As this is only my second year with the garden, I feel odd calling it no-till, since it was tilled last year to loosen up the turf and make it easier to mound the dirt into permanent raised beds. Eventually I hope the garden will expand to at least a couple of acres, but it's a slow process and I've got a lot to learn along the way.

Sometimes I feel it's almost blasphemous to say that you can farm without plowing, fertilizing, or spraying, but no-till farms that do use fertilizers, herbicides, and pesticides are fairly well-accepted today. My chemical-free version, however, is rather rare, but it has been done successfully in the past. I will discuss two of my greatest farming inspirations later on this year, but I'll start out with an example closer to home. Here's an excerpt from the 1590 edition of A Briefe and True Report of the New Found Land of Virginia by Thomas Harriott:

"The ground they never fatten with mucke, dounge or any other thing; neither plow nor digge it as we in England, but onely prepare it in sort as followeth. A fewe daies before they sowe or set, the men with wooden instruments, made almost in forme of mattockes or hoes with long handles; the women with short peckers or parers, because they use them sitting, of a foote long and about five inches in breadth: doe onely breake the upper part of the ground to rayse up the weedes, grasse, & old stubbes of corne stalkes with their rootes. The which after a day or twoes drying in the Sunne, being scrapte up into many small heapes, to save them labour for carrying them away; they burne into ashes. (And whereas some may thinke that they use the ashes for to better the grounde; I say that then they woulde eyther disperse the ashes abroade; which wee observed they doe not, except the heapes bee too great: or els would take speciall care to set their corne where the ashes lie, which also wee finde they are carelesse of.) And this is all the husbanding of their ground that they use."

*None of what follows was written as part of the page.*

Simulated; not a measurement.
{"formula": "Sc2CoNi", "space_group": "P4/mmm", "property": "magnetic moments under pressure", "method": {"name": "r²SCAN, from cells of slightly less and more volume with the shape and atoms relaxed, at 0 K", "program": "dft", "known_error": "In our tests of r²SCAN on three strongly magnetic metals, the net moment's fall with pressure was within 12% of the measured one in two of them, but three times too small in YFe₂, and in 29 crystals whose d ln m/d ln V was 1 or more, another meta-GGA found no magnetic order in half, and typically differed by a factor of two in the rest."}, "notes": ["The remaining notes are on the crystal's structure and ground state.", "r²SCAN puts the magnetic metals Cr, Fe and Co too low in energy beside many of their compounds, so one that has been made can seem unstable, most of all where that element is among its competing phases.", "r²SCAN can give a metal moments that are too large, or that the real one lacks, and can choose the wrong order."], "caution": "The crystal's structure or ground state is in some doubt; see the notes after the results.", "values": {"log_moment_slope_with_log_volume": 1.83, "hydrostatic_bulk_modulus_GPa": 106}, "structure": {"cell": {"a": 4.439, "c": 3.179}, "sites": [["Sc", "2e", 0, 0.5, 0.5], ["Co", "1a", 0, 0, 0], ["Ni", "1c", 0.5, 0.5, 0]], "relaxed_in": "r²SCAN", "starting_structure": "a calculated one from the Alexandria database"}, "ground_state": {"method": "r²SCAN", "program": "dft", "energy_above_hull_meV_per_atom": 6, "magnetic_order": "ferromagnetic"}, "notes_on_the_results": {"notes": ["With 2% less and more volume (steps of 0.02 in ln V), and the shape and atoms relaxed, in the same magnetic order, the pressure changes by +2.21 and −2.04 GPa, which is a bulk modulus of 106 GPa. Each 1% of volume changes a by 0.35% and c by 0.30%.", "The integral of the spin density's size, which is 0.68 μB per atom, changes by −3.66% when squeezed and by +3.66% when stretched, so d ln m/d ln V is 1.83. The net moment changes by −0.003 and +0.003 μB per formula unit.", "The remaining notes are on the crystal's structure and ground state.", "The crystal lies 6 meV per atom above another structure of this formula, one from Alexandria in space group P4/mmm too but with its atoms arranged differently."]}, "run_times": {"this_property": ["r²SCAN relaxation in a fixed cell, 5 runs (4 atoms, 3,328 k-points, spin-polarised, 1 step): 7 to 19 s each on 16 vCPUs, summing to 65 s."]}}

This is not meant to idealize the Native Americans, but to show that there was a history of an all-natural, no-till agriculture in this country, and indeed, in this particular region. Native settlements were not intended to be permanent, and if the fertility of their gardens declined, new land could be cleared. This is not so applicable today as a farm is usually expected to remain in use for generations, and new land is becoming increasingly harder to use for agriculture due to development and a decline in the number of farmers.


Theodor de Bry's engraving of the town of Secotan was based on John White's watercolors. The crops growing include tobacco (uppowoc), corn, pumpkins, and sunflowers.